Escape hatch: scaffold-lint: skip¶
Experimental or in-flight sources that don't yet satisfy the full layout can opt out by adding a line within the first 10 lines of source.py:
# scaffold-lint: skip=experimental
The reason after = is free text — common values: experimental, in-flight, wip-domain-refactor. Skipped sources appear in the lint output marked ~ (skipped: <reason>) but do not fail CI.
Do not use the skip marker to silence drift in a finished source. If the lint complains about an existing source, the right answer is almost always "add the missing file" — the convention exists because each component has a concrete job.

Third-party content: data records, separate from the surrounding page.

Compound & Symmetry & Case & Functional & Remark & Density of states within about 0.4 eV of the Fermi level [states/eV per atom] \\
\hline
Ba₂Mg₄Sn₃Sb (barium magnesium tin antimonide) & #115 & neutral Ar interstitial defect (Arᵢ), periodic cell with 30 atoms & r2SCAN+SOC & doubtful & 0.223 \\
Ba2IrCu & R3m & - & optB88-vdW & - & 0.656 \\
intermetallic Y₃Au₂Al & #123 & - & GGA-PBEsol & - & 0.637 \\
Ge₂SiC & #6 & neutral C self-interstitial (Cᵢ), periodic cell with 24 atoms & GGA-PBEsol & - & 0.156 \\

Computed values

Q: What does rev-vdW-DF2 give for the reaction CH3N* → CH2N* + H* on Ni/Si-terminated NiSi(111) (remark: this method missed its lab check)?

Why each file is required¶
| Component | Why it is required |
|---|---|
source.py |
Anchor file — if this doesn't exist, the source isn't loadable |
config.yaml |
Pipeline configuration (dataset name, schedule hints, source-specific options) |
staging/stg_*.sql |
At least one staging model turning raw into typed |
marts/(fct_*|dim_*).sql |
At least one consumer-facing mart |
soda/contracts/<name>_staging/ |
Data-quality contract for the staging layer |
soda/contracts/<name>/ |
Data-quality contract for the mart layer |
domains/<name>.py |
Dagster wiring — assets, schedules, asset checks |
Dropping any of these creates a source that half-works. The lint makes that state unshippable.
New-source generator¶
ticket:new-source-generator (Phase 2) will scaffold this layout given just the source name. Whatever the linter requires is what the generator creates — the two stay in lockstep.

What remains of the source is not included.